My attempts: I've proved the first implication, this is my idea:
$f_{1}$ and $f_{2}$ are in $L(X, \Omega, \mu)$ then we know that: $$\displaystyle\int f_{1}d\mu=\displaystyle\int f_{1}^{+}d\mu-\displaystyle\int f_{1}^{-}d\mu$$ and $$\displaystyle\int f_{2}d\mu=\displaystyle\int f_{2}^{+}d\mu-\displaystyle\int f_{2}^{-}d\mu$$ And if $\lambda_{1}$ and $\lambda_{2}$ are the indefinite integrals of $f_{1}$ and $f_{2}$ then we know that: $$\lambda_{1}(E)=\displaystyle\int\limits_{E}f_{1}d\mu=\sum\limits_{n=1}^{\infty}\int\limits_{E}f_{1}d\mu$$ And the same with $\lambda_{2}$ and $f_{2}$, then if we asume that $\lambda_{1}(E)=\lambda_{2}(E)$ using the $\lambda$ definition we can show that $f_{1}(x)=f_{2}(x)$. But I don't know how to prove the counterimplication, I mean, when we suppose that $f_{1}(x)=f_{2}(x)$. If somebody could help me, I'll be so grateful.

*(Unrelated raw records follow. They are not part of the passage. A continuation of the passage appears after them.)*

Computed values

Calculations on Ag3Al4 in #166 with r2SCAN+D4, from the optical spectrum yield a Drude plasma frequency of 7.23 eV.
With r2SCAN, from the optical spectrum, we obtain for BaGe in Cmcm a Drude plasma frequency of 1.85 eV.
With r2SCAN, from the optical spectrum, we obtain for Y2NiGe6 in #64 (wavelength: 633, thickness: 10) a Drude plasma frequency of 2.35 eV.
Calculations on Ni20Zn3B6 in #225 with r2SCAN, from the optical spectrum yield a Drude plasma frequency of 2.52 eV.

Computed values

HLE17 gives the point defect Pd_Cu in cubic MgYCu2 (Fm-3m) (doped with 12.5% palladium) a density of states within about 0.4 eV of the Fermi energy of 0.678 states/eV per atom. DFT-r2SCAN gives the point defect Ca_La in orthorhombic La2Ir4GaSi3 (C222) (sublattice concentration 1/6) a density of states within about 0.4 eV of the Fermi energy of 0.491 states/eV per atom. rev-vdW-DF2 gives Mg8HfZr3Pb4 (I4/mmm) a density of states within about 0.4 eV of the Fermi energy of 0.505 states/eV per atom. DFT-HSE06 predicts that the neutral point defect B_i in hexagonal Zr3Ti3Ge2P (P-62m) (27-atom supercell) has a density of states within about 0.4 eV of the Fermi energy of 0.319 states/eV per atom. WC gives Ca2Pt3PdAl4 (P-4m2) a density of states within about 0.4 eV of the Fermi energy of 0.487 states/eV per atom. DFT-PBEsol gives the neutral point defect Zr_i in hexagonal Zr2Ga (P6_3/mmc) (36-atom supercell) a density of states within about 0.4 eV of the Fermi energy of 0.870 states/eV per atom. DFT-HSE06 gives the neutral point defect Va_In in tetragonal Ti3Ir4In (P4/mmm) (32-atom supercell) a density of states within about 0.4 eV of the Fermi energy of 0.382 states/eV per atom. MGGAC predicts that B substituting for C (next to 6 Hf) in Hf2ZrC2N (P3m1) (12.5% B) has a density of states within about 0.4 eV of the Fermi energy of 0.156 states/eV per atom. HSE12s gives the point defect Cd_Ga in cubic Rh7Ga (Fm-3m) (sublattice concentration 1/4) a density of states within about 0.4 eV of the Fermi energy of 0.666 states/eV per atom. DFT-HSE06 predicts that the point defect As_Sn in A15 Ta3Sn (sublattice concentration 1/8) has a density of states within about 0.4 eV of the Fermi energy of 0.709 states/eV per atom. r2SCAN+rVV10 gives Cu substituting for Ni in Heusler LiNi2Ge (Fm-3m) (1 in 16) a density of states within about 0.4 eV of the Fermi energy of 0.551 states/eV per atom. DFT-HSE06 predicts that tetragonal LaW2Si2C (P4/mmm) has a density of states within about 0.4 eV of the Fermi energy of 0.308 states/eV per atom. HSE06+D3(BJ) gives the point defect As_S (site 6 of 8) in trigonal Ta2WVS8 (P3m1) (sublattice concentration 1/24) (remark: doubtful: the cells may be in different spin or electronic states, so their differences needn't come from the stated change) a density of states within about 0.4 eV of the Fermi energy of 0.293 states/eV per atom, a spin polarisation of the electronic states near the Fermi level of -5.15 % and a total magnetic moment per cell of 5.841 μB. DFT-r2SCAN predicts that a neutral N vacancy in Ti6CN2O3 (P-1) (36-atom cell) has a density of states within about 0.4 eV of the Fermi energy of 0.474 states/eV per atom. DFT-PBEsol gives the neutral point defect Mg_Ti in cubic MgTi3C (Pm-3m) (40-atom supercell) a density of states within about 0.4 eV of the Fermi energy of 0.678 states/eV per atom. DFT-PBEsol gives the neutral point defect Va_Nb (site 3 of 3) in rhombohedral Nb7Rh (R-3m) (32-atom supercell) a density of states within about 0.4 eV of the Fermi energy of 0.937 states/eV per atom.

[DFT (r2SCAN)] cubic potassium indium oxide (KInO2) (Fd-3m): average volume per atom = 14.2 Å^3/atom
[DFT (r2SCAN)] monoclinic Cd(SeCN)2 (P21/c): average volume per atom = 21.3 Å^3/atom
[DFT (r2SCAN)] trigonal sodium lithium cadmium antimonide (NaLiCd2Sb2) (P3m1): average volume per atom = 25.2 Å^3/atom
[DFT (r2SCAN)] ErGa3 (Pm-3m): average volume per atom = 18.6 Å^3/atom; vs experiment: volume = 18.67 Å³/atom (diffraction)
First-principles data

Formula	Space group	Method	Remark	Highest phonon wavenumber at q = 0 (without LO–TO splitting) [cm^-1]
tantalum titanium oxide Ta₂TiO₆	P4₂/mnm, #136	MACE-MPA-0 (machine-learned potential)	without LO-TO splitting	660
zirconium indium nitride Zr₄In₂N	I4₁/amd, #141	PBEsol	without LO-TO splitting	576
intermetallic VPd₇	I4/mmm, #139	SevenNet-l3i5 (machine-learned potential)	without LO-TO splitting	221
intermetallic FePd₈	I4/mmm, #139	SevenNet-l3i5 (machine-learned potential)	without LO-TO splitting	193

Simulation summary

interstitial C at the Σ5 (310)[001] symmetric tilt grain boundary in L12 Al3Sc (0.95 solute atoms per nm²) was studied in DFT-PBEsol (remark: not checked against measurements), where its ΔE_seg, most stable site, referenced to the like site in bulk Al₃Sc (negative for binding) equals -0.82 eV.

If $X$ is sigma finite and $f_1,f_2$ are real-valued, you can argue as follows:
let $E=\left \{ f_1\ge f_2 \right \}.$ Then, $\int_Ef_1-f_2=0\Rightarrow f_1-f_2=0$ ae $E$. Similarly, if $F=\left \{ f_1\le f_2 \right \},\ $ we have $f_2-f_1=0$ ae $F$ and so conclude that $f_1=f_2$ ae $E\cup F=X.$
For the complex case, consider real and imaginary parts.
$*$ We used the fact that If $f$ is a nonnegative Lebesgue integrable function defined on a Lebesgue measurable set $E$ and $\int_Ef=0$ then $f=0$ almost everywhere on $E.$ The proof goes as follows:
First, suppose $\lambda (E)<\infty.$Then, define $E_n=\left \{ f>1/n \right \}.$ Then, $\lambda (E_n)/n=\int_{E_n}1/n\le \int_{E_n}f=0\Rightarrow \lambda (E_n)=0.$ To finish, note that the $E_n$ increase to $\left \{ f>0 \right \}$. I'll leave the The sigma finite case to you.